So it’s no surprise that Fallon, who has strived for impartiality in a late-night world dominated by partisan figures like Seth Meyers, John Oliver, and Samantha Bee, is now trying to be tougher on Donald Trump. It’s perhaps equally unsurprising that he isn’t very good at it. Thursday night, after the president’s much discussed 77-minute press conference, practically every late-night host leapt on the opportunity to satirize it, but only Fallon went for a full impression, donning his Trump wig and bronzer for a three-minute cold open.





It hit a lot of the major touchstones for any Trump impression. “First of all, you’re all fake news,” Fallon groused as he took the podium, later reserving some praise for Fox News (or, as he dubbed it, “Faux News”). He took a sip of water with a tiny puppet arm. He joked that he had made “so much progress ... I’ve managed to make the last four weeks feel like four years.” He shook a Magic 8 Ball that prompted him to yell catchphrases like “Big League.” Other lines fell especially flat, like a joke about Elon Musk building a giant Roomba to clean up the country, or Beyoncé being named Secretary of Labor because she’s pregnant with twins.



It felt like a solid reminder of why Fallon has largely avoided political humor at The Tonight Show—it’s never been his forte. As an impressionist, going back to his time on Saturday Night Live, he’s always been strong, but he’s better at nailing a celebrity’s cadence than his overall spirit. While Alec Baldwin’s Trump impression has always felt genuinely loaded with nastiness, Fallon just works to get the President’s voice right and then delivers a performance that otherwise feels empty.



The Tonight Show is better when it defers to other performers for more hard-hitting material. The blisteringly funny New York standup comic Jo Firestone, whom the show hired as a writer in December, has done several segments as the new Secretary of Education Betsy DeVos, skewering the perceived incoherence of her confirmation hearings. “I’m Betsy Dee-Vose,” she starts one appearance, mispronouncing her own name (and ignoring Fallon’s attempts to correct her), “And I’m exited to be your new Secretary of Edu-Cake Boss.” She later proposes a switch to a “pamphlet-based education system.”





But still, the show’s efforts feel half-hearted and almost unnecessary given the amount of political humor already thrown at viewers every night by Fallon’s competitors. On Late Night with Seth Meyers, which airs directly after The Tonight Show, Meyers launched into a 10-minute breakdown of the press conference, which had finished just three hours before his show taped. As the host ruefully noted, his prepared “Closer Look” segment for that night on the efforts to repeal Obamacare had to be junked because of the news impact of Trump’s remarks. Late Night has become so practiced at digging into current events that the segment nonetheless felt as seamless as Fallon’s felt very tossed-off. (Meyers also got more than 1 million YouTube views within 12 hours, to Fallon’s 280,000).

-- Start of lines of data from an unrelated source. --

La₄PTe₃ (C2/m) / HSE06 / theoretical bandgap energy: 0.00 eV
NbCo3Al2 (P4/mmm) / r2SCAN+rVV10 / theoretical bandgap energy: 0.00 eV
Hf₄NiPd₇Sn₄ (P-43m) / BEEF-vdW / theoretical bandgap energy: 0.00 eV
NiTi (Pnma) / r²SCAN / theoretical bandgap energy: 0.00 eV; vs measured: NiTi (austenite, Pm-3m): band gap 0 eV (metallic, no gap)
TaIrSi (Pnma) / HSE06 / theoretical bandgap energy: 0.00 eV
SrAu2AgAl2 (P-3m1) / r2SCAN+rVV10 / theoretical bandgap energy: 0.00 eV
V₂Ru (P-3m1), (10-10) surface plane, 10.7-Å-thick slab / PBEsol+DMFT / theoretical bandgap energy: 0.00 eV
AuAg₄, (110)-cut slab, film thickness ~9 Å, {210}-oriented with respect to the parent cubic axes, Cu in place of the outermost Ag / HSE06 / theoretical bandgap energy: 0.00 eV
LiSbF6 (R-3) / HSE06 / theoretical bandgap energy: 7.66 eV
Mo8Rh4AlNi3 (I4/mmm) / HSE06 / theoretical bandgap energy: 0.00 eV
RaMg₂S₃ (Immm), (010) surface plane, 13.0-Å-thick slab / PBEsol / theoretical bandgap energy: 1.94 eV
Cu2HgSnTe4 (Fmm2) / HSEsol / theoretical bandgap energy: 0.30 eV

First-principles data

amorphous Si39Sb19Se31Te11 by r2SCAN with HSE06's shift (remark: a learned potential made the glass) → refractive index at 1550 nm 3.289
melt-quenched amorphous silicon lanthanum oxynitride (Si0.86La0.14O0.261N1.113) by r2SCAN with HSE06's shift (remark: a learned potential made the glass) → refractive index at 633 nm 2.035
melt-quenched amorphous hafnium yttrium oxynitride (Hf0.5Y0.5O0.968N0.521) by r2SCAN with HSE06's shift (remark: a learned potential made the glass) → calculated Tauc gap 3.45 eV, refractive index at 633 nm 2.279
melt-quenched amorphous Te0.39Si0.3Se0.16Ge0.15 by r²SCAN (remark: a learned potential made the glass) → static dielectric constant 12.0
melt-quenched amorphous Ti0.59Hf0.25Zr0.1Al0.06Ox by r²SCAN (remark: a learned potential made the glass) → static dielectric constant 26.7
melt-quenched amorphous Si3H2 (1.854 g/cc) by r2SCAN with HSE06's shift (remark: a learned potential made the glass; this method failed a lab check: refractive index) → refractive index at 633 nm 3.195
melt-quenched amorphous In0.69Zn0.15Ga0.08Sn0.08Ox by r2SCAN+rVV10 (remark: a learned potential made the glass) → density 6.611 g/cm³, Young's modulus 106 GPa, mean coordination of the cations 5.38, mean bond length 2.117 Å, formation energy -1.76 eV/atom
melt-quenched amorphous indium gallium tin oxide (Ga/(In+Ga+Sn) = 0.32, Sn/(In+Ga+Sn) = 0.2) by r2SCAN+rVV10 (remark: a learned potential made the glass) → density 6.408 g/cm³, Young's modulus 120 GPa, mean coordination of the cations 5.42, mean bond length 2.069 Å, formation energy -1.85 eV/atom
amorphous In8Ga5Te87 by r2SCAN+rVV10 (remark: a learned potential made the glass) → density 5.731 g/cm³, Young's modulus 21.5 GPa, mean coordination 2.62, mean bond length 2.832 Å, formation energy -0.0183 eV/atom
melt-quenched amorphous lanthanum oxynitride (LaO1.225N0.183) by r²SCAN (remark: a learned potential made the glass) → static dielectric constant 27.2
melt-quenched amorphous Se0.511Te0.219As0.19Ge0.08 by a learned potential → density 4.540 g/cm³, number density 30.95 atoms/nm³, mean coordination 2.375
Al31.3Hf11.6O30.8N26.3 glass by r2SCAN+rVV10 (remark: a learned potential made the glass) → density 5.448 g/cm³, Young's modulus 177 GPa, mean coordination of the cations 4.66, mean bond length 1.946 Å, formation energy -2.41 eV/atom
melt-quenched amorphous Si0.6B0.26Al0.14Ox by r2SCAN+rVV10 (remark: a learned potential made the glass) → density 2.169 g/cm³, Young's modulus 54.4 GPa, mean coordination of the cations 3.75, mean bond length 1.584 Å, formation energy -2.88 eV/atom
melt-quenched amorphous Sn0.7Zn0.25Si0.05Ox by r²SCAN (remark: a learned potential made the glass) → static dielectric constant 13.7
melt-quenched amorphous Hf0.6Ba0.4Ox by r2SCAN+rVV10 (remark: a learned potential made the glass) → density 7.326 g/cm³, Young's modulus 79.7 GPa, mean coordination of the cations 6.27, mean bond length 2.380 Å, formation energy -3.55 eV/atom
amorphous C47Si46H7 at 2.418 g/cm³ by r2SCAN with HSE06's shift (remark: a learned potential made the glass; this method failed a lab check: refractive index) → refractive index at 633 nm 2.692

No doubt, The Tonight Show is in a tough position. There’s no sign that viewer fascination with the Trump administration will let up anytime soon, but the late-night field seeking to lampoon it is only growing more crowded. Fallon’s ratings have dipped below Colbert’s, but he does maintain a narrow edge with the 18-49 year old “demo” prized by advertisers, toward whom his pop culture-focused material has always been tightly aimed. Ever since Fallon’s notorious interview of the now-president last September, which culminated in Fallon ruffling Trump’s hair with a delighted cackle, his credibility as a political satirist has been thin at best. Fallon may be best served by sticking to his strengths, and concentrating on the lighter side of the news. Unfortunately for him, in recent weeks there hasn’t been much of that to go around.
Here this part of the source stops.